The territory of Mottola began to be populated by indigenous peoples from the Bronze Age (12th -10th century BC), while the Japigi settled in the Iron Age. Since 207 B.C. it has been conquered by the Romans and then, in the middle ages by the Goths, the Byzantines, the Lombards, the Saracens and, from about 1040, the Normans, the Swabians and the Angevins.

From the original Byzantine fortification dating back to 1023 what remains today is a tower incorporated into the buildings near the church of Santa Maria Immacolata.

The historical route leads to the MEGALITHIC WALLS and then continues to the MOTHER CHURCH, whose period of construction is unknown, but certainly the rose window is Romanesque. The inscription on the portal attests to its extension in 1507.

The great statue of Saint Thomas Becket, archbishop of Canterbury and the patron saint of the city dates to the eighteenth-century. The painting of the Last Supper is exquisite. The bell tower, declared a national monument in 1890, dates back to the 14th-15th century.
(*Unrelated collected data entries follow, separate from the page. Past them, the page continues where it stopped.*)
Calculated properties

We ran LDA on RbCu2Cl2I in P21/m (remark: doubtful: it includes the strain energy of another functional's geometry) and found that its E_f is -1.03 eV/atom.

Simulation summary

When wurtzite GaN is calculated with HSE06, with r²SCAN's spin-orbit correction, the theoretical band gap in the cell is 3.20 eV. Experimentally, it has a band gap of 3.5 eV (hexagonal, 0 K).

Simulation summary

| crystal | symmetry | theory | band gap's slope at 300 K (by vibrations at a fixed lattice) [meV/K] | band gap's zero point shift (by vibrations at a fixed lattice) [meV] | band gap's shift at 300 K (by vibrations at a fixed lattice) [meV] |
|---|---|---|---|---|---|
| Ag₂GaAlSe₄ | I4̄ | r2SCAN meta-GGA | -0.13 | -52 | -69 |
| MgAl₂GeN₄ | I4̄2m | r2SCAN meta-GGA | -0.50 | -360 | -435 |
Simulation summary

We ran r²SCAN on monoclinic AuBa₆InN₂ in Cm and found that its energy of formation is -0.61 eV/atom.

We ran r²SCAN on orthorhombic Ge₂NiSr in Cmcm and found that its energy of formation is -0.55 eV/atom.

We ran r2SCAN+rVV10 on monoclinic As₄Ba₂Cd₂Sr in C2/m and found that its energy of formation is -1.05 eV/atom.

When tetragonal Li₂S₂Zn in P4̄m2 is calculated with r2SCAN+rVV10, the energy of formation is -1.19 eV/atom.

When Lu3Sc2Ga3O12 in Ia-3d is calculated with r²SCAN, the energy of formation is -3.22 eV/atom.

When Sr2Re3O12I in P-1 (no spin) is calculated with r²SCAN, the energy of formation is -2.17 eV/atom.

When monoclinic F₄NaSc in Cc is calculated with r²SCAN, the energy of formation is -3.84 eV/atom.

As measured, LaSi2 (I41/amd) has a formation enthalpy of -183 kJ/mol (298 K). When LaSi2 in P6/mmm is calculated with PBEsol, the energy of formation is -0.70 eV/atom.

We ran r²SCAN on rhombohedral Au₂Ra₃ in R3̄m and found that its energy of formation is -0.60 eV/atom.

When cubic In₆ScTh in Fm3̄m is calculated with r2SCAN+rVV10, the energy of formation is -0.40 eV/atom.

When α-K₂Te₂ is calculated with r2SCAN+rVV10, the energy of formation is -0.99 eV/atom.

We ran PBEsol on hexagonal Hg₂Th in P6/mmm and found that its energy of formation is -0.39 eV/atom.

We ran PBEsol on cubic CdPd₂Y in Fm3̄m and found that its energy of formation is -0.73 eV/atom.

We ran r2SCAN+rVV10 on monoclinic P₂S₇Ti in C2 and found that its energy of formation is -0.62 eV/atom.

When orthorhombic BrH₂HgN in Pmma is calculated with r2SCAN+D4, the energy of formation is -0.35 eV/atom.

We ran r²SCAN on orthorhombic O₄Ra₂Ti in Pna2₁ and found that its energy of formation is -3.19 eV/atom.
First-principles data

amorphous InGaZnO<sub>4</sub> cooled from the melt at 270 K/ps, O atom (bonded to 2 In and 1 Ga; 2.56 Å from the defect) at an O vacancy holding two H (charge 0; as two H on metals; the missing O was bonded to 2 In and 2 Ga; nearest metals Ga at 1.8 Å, In at 2.1 Å, Ga at 2.4 Å, In at 2.5 Å and In at 3.6 Å); HSE06 on r2SCAN geometries (remark: such values missed their lab check; a learned potential made the glass); ¹⁷O quadrupolar coupling constant C_Q: 5.44 MHz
DFT results

SrYb3F8 (Pm-3m)
functional: HSE06 hybrid DFT
formation enthalpy: -3.95 eV/atom

CaSnN2 (R-3m)
functional: r2SCAN+rVV10
ρ_calc: 5.98 g cm⁻³
energy above the convex hull of competing phases: -132 meV atom⁻¹
E_coh: 4.52 eV/atom

RbRu(CO3)2 (R-3)
functional: r2SCANh
calculated Eg: 1.87 eV

Hf6IrPbBi (P-6)
functional: r2SCAN meta-GGA
magnetic moment: 0.00 μB/atom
DFT results

1. RbNa2AgSO (space group Pmn21): hybrid DFT (HSE06) mean atomic volume 24.5 Å³/atom
2. Ta4GeSi (space group I422): DFT-LDA DOS within ~0.2 eV of EF 0.573 states/eV per atom
3. ordered Hf0.8Zr0.2S1.8Te0.2 (space group P3m1, no. 156), +3% uniaxial strain along [11-20]: optB88-vdW calculated band gap Eg 0.00 eV
4. ordered Fe3Al0.5Ga0.5Si2 (space group I4/mmm, no. 139): HISS DOS within ~0.4 eV of EF 0.164 states/eV per atom, energy of mixing ΔE_mix (reference states: Fe3AlSi2 and Fe3GaSi2, both in space group P4/mmm) -1.184 meV atom⁻¹
5. TlInZnSiTe4 (space group I222), +1.5% uniaxial strain along [100]: hybrid DFT (HSE06) mean atomic volume 31.2 Å³/atom
6. Ti3VSi2Ge2 (space group Pm, no. 6): DFT (r2SCAN) DOS within ~0.2 eV of EF 0.573 states/eV per atom
7. CdSb2 (space group I4122, no. 98), +1.5% biaxial strain in the (110) plane: MACE-MPA-0 (machine-learned potential) (remark: without LO-TO splitting) highest-frequency Γ mode without LO–TO splitting 151 cm-1
8. ordered Mg0.5Cd0.25Hg0.25Te (space group I-4, no. 82): BEEF-vdW calculated band gap Eg 1.04 eV
9. Ag3NO3S (space group R3c, no. 161): DFT (PBEsol) θD from elastic constants 157.8 K
10. VNbTa4C3 (space group P3m1, no. 156): MACE-MPA-0 (machine-learned potential) single-crystal elastic constant C44 77.59 GPa, VRH Poisson's ratio 0.321, polycrystalline longitudinal sound velocity 5.692 km/s, isotropic aggregate VS 2.921 km/s, θD from elastic constants 409.6 K
11. BaSr2As2 (space group P-3m1): N12 single-crystal elastic constant C44 24.65 GPa, highest zone-center phonon frequency of the computed cell 150.7 cm-1, VRH Poisson's ratio 0.288, polycrystalline longitudinal sound velocity 3.400 km/s, isotropic aggregate VS 1.856 km/s, θD from elastic constants 187.7 K
12. Ga6AsP2Sb3 (space group C2/m, no. 12): DFT (PBEsol) E_f -0.03 eV/atom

You then visit the circular Byzantine Tower made from calcareous stone, with earthy mortar that preserves the waters of an ancient well.

You can visit the ROCK CHURCHES AND CRYPTS, the most important ones of which are located at the Masseria Casalrotto where there are the remains of an ancient Benedictine Abbey. Among the other churches we remember that of the Madonna delle Sette Lampade, that of San Gregorio, Sant’Angelo, Santa Margherita and San Nicola.